Each of these books would focus on a different district of Languard during the day or night—for example: On the Streets: The Fishshambles (Daytime) or (Nighttime) and would feature NPCs, minor encounters, things to see and the like designed to help you flesh out your characters’ visit to the Fishshambles

Something Else

Got a great idea I haven’t thought of? Let me know your thoughts, in the comments below. 

Please Vote!

Please vote in the poll; I’d really like to know what you think should replace Monstrous Lairs.  I’ll report back next week with the results. 
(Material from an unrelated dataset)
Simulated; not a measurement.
{"formula": "MgCd3Te4", "space_group": "P-43m", "property": "point defect", "of": {"defect": "In on Cd's site"}, "method": {"name": "r²SCAN+rVV10 supercell at one k-point, searched from several starting structures in PBEsol, corrected for its size, and set against HSE06's band edges", "program": "VASP 6.6.1, with our DFT code for the band edges and the permittivity, and pydefect 0.10.1 for the correction", "known_error": "Twenty donors' levels were 0.15 eV from measured ones on average, but the seven deeper than 0.1 eV were 0.4 off and the worst 1.4; formation energies were 0.5 eV off for Schottky and Frenkel pairs, nearly all in halides, and a like calculation of neutral oxygen vacancies was 0.8 eV off."}, "notes": ["Charges from +1 to −1 were calculated, in a supercell of 48 atoms whose images lie 11.3 Å apart. There, at one mean-value k-point, away from Γ, VASP relaxed nine defect structures with PBEsol, and then, with r²SCAN+rVV10, the best at each charge that the defect held. A relaxation stops, often at its first step in the second functional, once it is predicted to gain under 4 meV more in the first or 8 meV in the second, and that gain is counted. One that runs out of steps may have up to 50 meV left. The size correction (after Kumagai and Oba) uses a static permittivity of 9.5.", "Only the nearest neighbours are listed, so longer bonds may be left out.", "The remaining notes are on the crystal's structure and ground state.", "The gap in r²SCAN+rVV10 is typically 20 to 30% too narrow, by our tests.", "With spin–orbit coupling a gap in r²SCAN+rVV10 is usually too narrow, so it needn't be nearer the real one than the gap without."], "caution": "Some of these results are doubtful; see the notes after them.", "values": {"host_band_gap_eV": 2.0, "stable_charges": [1, 0], "further_charges_may_be_stable": true, "transition_levels": [{"charges": "+1/0", "above_valence_band_eV": null, "below_conduction_band_eV": null}], "formation_energy_with_fermi_level_at_valence_band_top_eV": {"+1": -0.93, "0": null, "-1": 2.94}, "formation_energy_with_fermi_level_in_mid_gap_eV": 0.07, "growth_for_these_energies": {"favours_the_defect": "most", "chemical_potentials_from_elements_at_0_K_eV": {"In": -0.01, "Cd": -0.16}, "in_equilibrium_with": ["solid MgTe from the Materials Project", "solid InTe (structure by analogy)"]}, "unpaired_electrons": {"+1": 0, "0": 1}}, "structure": {"cell": {"a": 6.496}, "sites": [["Mg", "1a", 0, 0, 0], ["Cd", "3c", 0, 0.5, 0.5], ["Te", "4e", 0.2472, 0.2472, 0.2472]], "relaxed_in": "r²SCAN+rVV10", "starting_structure": "an ordered model of a disordered alloy, made by putting other elements into a structure from the Materials Project or the Crystallography Open Database and relaxing it with the learned potential PET-OMat"}, "ground_state": {"method": "r²SCAN+rVV10", "program": "our DFT code", "energy_above_hull_meV_per_atom": 2, "magnetic_order": "none"}, "repeats": [{"of": "the study of a defect", "report": ["Where the record gives no value, any figure that this repeat has for it isn't a value either.", "With r²SCAN+rVV10, our DFT code recomputed the charge states that are stable or nearly so, on VASP's structures, with its own PAW files and elemental energies. The conditions of growth, the permittivity and HSE06's shift of the band edges weren't recomputed. Our DFT code's orbitals weren't examined, so VASP's runs decide which states count, and which of them move with a band edge. VASP's values are in brackets. Counting from the valence-band top, it has (+1/0) at 1.77 eV (1.77 eV). The defect's formation energy in mid-gap is 0.06 eV (0.07 eV), and its emission peaks at 1.36 eV (1.36 eV). The band is 0.35 eV wide (0.35 eV) at 300 K, but that keeps the phonons' energy from VASP's forces. The light is that of the transition that was picked from VASP's levels, and its relaxation is 0.41 eV (0.41 eV).", "VASP finds no acceptor level, and the states that our DFT code repeated give none.", "The light's figures are only for information in both codes.", "The repeat doesn't remove any doubt that the notes give."], "run_times": {"this_calculation": ["Our DFT code, r²SCAN+rVV10 single point, 4 runs (48 atoms, 1 k-point): from 15 s to 39 s (charged cell) on 4 vCPUs (AMD EPYC), summing to 2.1 min.", "Our DFT code, r²SCAN+rVV10 single point (48 atoms, 1 k-point, spin-polarised): 25 s on 16 vCPUs (AMD EPYC).", "pydefect, finite-size charge corrections, 3 runs: 3 s each on 4 vCPUs (AMD EPYC), summing to 9 s.", "Our DFT code, r²SCAN+rVV10 single point with band energies, 3 runs (8 atoms, 5×5×5 k-mesh): from 7 s (bands at 4 k-points) to 10 s (bands at 26 k-points) on 4 vCPUs (AMD EPYC), summing to 26 s.", "Together these used 18 vCPU-minutes."]}}], "notes_on_the_results": {"notes": ["Aligned by the mean electrostatic potential, HSE06's valence-band top lies 0.23 eV below r²SCAN+rVV10's, and its conduction-band bottom 0.15 eV above r²SCAN+rVV10's, whose gap is 1.61 eV with the supercell's settings. These values leave out spin–orbit coupling, which narrows the ground state's gap by 0.26 eV. Unless it is said below, a deep level stays put while those edges move, so its depth changes by that edge's shift.", "It isn't known whether the defect can turn negative.", "At a charge of +1, it has 4 Te at 2.80 Å, where Cd had 4 Te at 2.82 Å. At a charge of 0 the defect has the localised electron. 36% of its orbital is on one In, with 49% in all on four Te nearby. The In's 4 bonds to Te, of 2.80 Å, lengthen by 0.17 Å.", "At a charge of −1 it or the atoms near it can rearrange, but the best such structure that was found misses being stable by 0.10 eV where it comes nearest: it has 3 Te at 3.04 Å, 1 Mg at 3.19 Å and 2 Cd at 3.24 to 3.31 Å, where Cd had 4 Te at 2.82 Å, and lies 2.0 Å off the site.", "These energies put the crystal 2 meV per atom above its competing phases of other formulas, which is within the functional's error, so it is taken as level with them, which narrows the chemical potentials' range or fixes them.", "The following capture's numbers are only for information, and aren't settled, since the energy of one of its two charges isn't. At a charge of 0 the defect can capture a hole from the valence-band top, which frees 1.77 eV. The atoms then move, by 4.7 amu^½ Å in mass-weighted distance, and give 0.41 eV to phonons, so the emission peaks at 1.36 eV. Of that relaxation, 0.07 eV is the correction for the cell's size, mostly for the ions' polarisation beyond it. The motion and its forces are only those within the cell. By the forces that set off that motion, the phonons' mean energy is 16 meV, and so the Huang–Rhys factor is 26. That makes the band 0.19 eV wide at half its height in the cold, and 0.35 eV at 300 K. The two states' parabolas cross 1.1 eV up, which is the classical barrier to capture without light. Any error in HSE06's gap passes into these energies.", "At a charge of 0 the electron is loosely trapped. In our tests such ones came out up to 1.1 eV deeper than in HSE06, so that charge's energy and levels aren't settled.", "These numbers aren't settled, and are only for information. With the Fermi level at the valence-band top, the formation energy came out at 0.84 eV at a charge of 0. A localised carrier's energy is from an orbital of the distorted cell without it, and moves with its band edge from r²SCAN to HSE06. Counted from the valence-band top, the runs put the level (+1/0) at 1.77 eV.", "With the Fermi level less than 0.93 eV above the valence-band top its energy is below zero, so it would form until it had pushed the Fermi level back."]}, "run_times": {"this_property": ["Our DFT code, r²SCAN single point, 2 runs (8 atoms): 6 s (32 k-points) and 10 s (128 k-points) on 4 vCPUs (AMD EPYC).", "Our DFT code, r²SCAN single point with band energies, 3 runs (8 atoms): from 8 s (32 k-points, bands at 8 k-points) to 9 s (32 k-points, bands at 19 k-points) on 4 vCPUs (AMD EPYC), summing to 25 s.", "Our DFT code, HSE06 single point with band energies (8 atoms, 32 k-points, bands at 1 k-point): 18 s on 16 vCPUs (AMD EPYC).", "Our DFT code, r²SCAN DFPT Γ-point phonons, permittivity and Born charges with their ground state (8 atoms, 54 k-points, 54-point k-mesh for the density and further k-points of its own for the field's response): 40 s on 16 vCPUs (AMD EPYC).", "pydefect, finite-size charge corrections, 13 runs: 2 to 3 s each on 4 vCPUs, summing to 27 s.", "Its runs, timed or not, include those on the perfect crystal, and any on an element, but not those behind its hull of competing phases."]}}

As always, thank you so much for your support! Good luck with your game.


Comments

Luna

I see myself needing NPCs far more than anything else on this list. The more detailed NPCs I can have the better!

Anonymous

I would love generic town districts to plop into generic town or city. Could list the movers and shakers of that district, common shops or stores, factions ( gangs, temples, mercenary companies, guilds, queen's men, kings men, warring noble families, noble families with more of a frenemy vibe). Then you could just set the scene just like your village backdrops. Maybe the local gang is fighting the temple because the temple is secretly gathering up the homeless and selling them to yuan-ti for sacrifices. But on the surface the gang looks like the baddies? Or just situations where factions are in conflict and there isn't a "right answer". Instead, moral dilemmas and how should the PCs intervene if at all?

Anonymous

I also like the idea of plots. Two pages could be enough if those pages are tightly focused on plot, complications, hidden agendas, contingency plans and surprising reversals. We users can add NPC details, creatures and dressing from the materials we already have.

Anonymous

Loving the Generic Urban Locations to drop in games and to read over for Inspiration

Anonymous

The Face Book is fantastic as well! Busy DMs need endless amounts of this stuff

Frank Dellario

Urban Locations for the win!

Frank Dellario

On second thought, I want all 4.

Anonymous

I wouldn't find NPCs without stats terribly useful. Ditto for random encounters. What I hunger for is more stats not less tbh.

Anonymous

it's far easier to say what i don't need -- Random Encounters. the other 3 are much harder to choose between. i'm not sure i really understand what the difference will be at my table between the two different urban choices? i get that you're making one more "Straight Out of Languard", to borrow a phrase. but at my table i'd be using either or both urban details books to pick apart and slot into my own cities, not using anything whole-cloth, and very likely making up new location names but keeping the rest. is there a clear distinction in your mind between what the tables would offer? i guess i'm not sure about how different the "locales" are from the "districts." in one we get four locales (or one detailed locale), in the other we get the difference between the night-life and day-life of a single district? they all sound great. i guess i pick both.

Anonymous

I think a scifi line would be cool. I might be biased since I am about to start a scifi campaign for a break from fantasy. :)

Anonymous

what can I say - it's all good! Too bad there isn't five of you!

ragingswanpress

This poll is now closed! Thank you everyone for voting.